> [Work required]
List every parameter, with its type, that the function definitions in the article on lock-free programming declare in their parentheses, grouped by function.

== Given passage ==

Why Lock-free Programming is Hard and How I Found a Bug in Lecture Slide

How I Found a Subtle Bug Hiding in a CMU 15-418/618 Lecture Slide

Lock-free programming has this magical aura around it. If you’ve ever heard of lock-free programming, you’ve probably seen those neat little Compare-And-Swap (CAS) loops that seem to solve everything.

I found a bug in a CAS loop that had been sitting quietly in CMU’s 15-418 Parallel Computer Architecture lecture slide for years.

The “Simple” Example

Here’s what the example in lecture slide looked like:

// atomic compare and swap
int atomicCAS(int* addr, int compare, int val) {
    int old = *addr;
    *addr = (old == compare) ? val : old;
    return old;
}

// build atomic max using CAS
void atomic_max(int* addr, int x) {
    int old = *addr;
    int new = max(old, x);
    while (atomicCAS(addr, old, new) != old) {
        old = *addr;
        new = max(old, x);
    }
}

The idea is:

atomicCAS() is a hardware primitive that atomically checks if *addr still equals compare.
If it does, it replaces it with val.
If not, someone else modified it — so you retry.

atomic_max() uses this to atomically set a memory location to the max of its current value and x.

===
== Material provided ==

Relaxed structures: InGaF6

In InGaF6, every In atom was replaced by Sc, Sb, Lu or Tl. Each began in the structure of InGaF6, and the atoms and the lattice relaxed within its symmetry.

InGaF6 (R-3), relaxed in PBEsol (VASP) (doubtful: two programs disagree under PBEsol):
{"group": "R-3", "cell": {"a": 5.14, "c": 13.827}, "sites": [["F", "18f", 0.0187, 0.6388, 0.2461], ["Ga", "3b", 0, 0, 0.5], ["In", "3a", 0, 0, 0]]}

InGaF6 (R-3), relaxed in r2SCAN+D3(BJ) (GPAW):
{"group": "R-3", "cell": {"a": 4.989, "c": 13.92}, "sites": [["F", "18f", 0.0098, 0.3152, 0.5797], ["Ga", "3b", 0, 0, 0.5], ["In", "3a", 0, 0, 0]]}

InGaF6 (R-3), relaxed in HSE06 (VASP):
{"group": "R-3", "cell": {"a": 5.307, "c": 13.773}, "sites": [["F", "18f", 0.0175, 0.6101, 0.2462], ["Ga", "3b", 0, 0, 0.5], ["In", "3a", 0, 0, 0]]}

ScGaF6 (R-3), relaxed in r2SCAN (VASP) (doubtful: two programs disagree under PBEsol):
{"group": "R-3", "cell": {"a": 5.192, "c": 13.628}, "sites": [["F", "18f", 0.0124, 0.4005, 0.2472], ["Ga", "3b", 0, 0, 0.5], ["Sc", "3a", 0, 0, 0]]}

ScGaF6 (R-3), relaxed in PBEsol (VASP) (doubtful: two programs disagree under PBEsol):
{"group": "R-3", "cell": {"a": 5.339, "c": 13.529}, "sites": [["F", "18f", 0.0107, 0.4274, 0.2476], ["Ga", "3b", 0, 0, 0.5], ["Sc", "3a", 0, 0, 0]]}

ScGaF6 (R-3), relaxed in HSE06 (VASP):
{"group": "R-3", "cell": {"a": 5.476, "c": 13.55}, "sites": [["F", "18f", 0.011, 0.5482, 0.2473], ["Ga", "3b", 0, 0, 0.5], ["Sc", "3a", 0, 0, 0]]}

SbGaF6 (R-3), relaxed in r2SCAN+D3(BJ) (GPAW):
{"group": "R-3", "cell": {"a": 5.102, "c": 14.44}, "sites": [["F", "18f", 0.0016, 0.3046, 0.4227], ["Ga", "3b", 0, 0, 0.5], ["Sb", "3a", 0, 0, 0]]}

SbGaF6 (R-3), relaxed in HSE06 (VASP):
{"group": "R-3", "cell": {"a": 5.557, "c": 14.185}, "sites": [["F", "18f", 0.0259, 0.4272, 0.2442], ["Ga", "3b", 0, 0, 0.5], ["Sb", "3a", 0, 0, 0]]}

LuGaF6 (R-3), relaxed in r2SCAN (VASP) (doubtful: two programs disagree under PBEsol):
{"group": "R-3", "cell": {"a": 5.29, "c": 14.073}, "sites": [["F", "18f", 0.0237, 0.6263, 0.2449], ["Ga", "3b", 0, 0, 0.5], ["Lu", "3a", 0, 0, 0]]}

LuGaF6 (R-3), relaxed in PBEsol (VASP) (doubtful: two programs disagree under PBEsol):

===

> [Response area]
The function atomicCAS declares three parameters: int* addr, int compare and int val. The function atomic_max declares two parameters: int* addr and int x.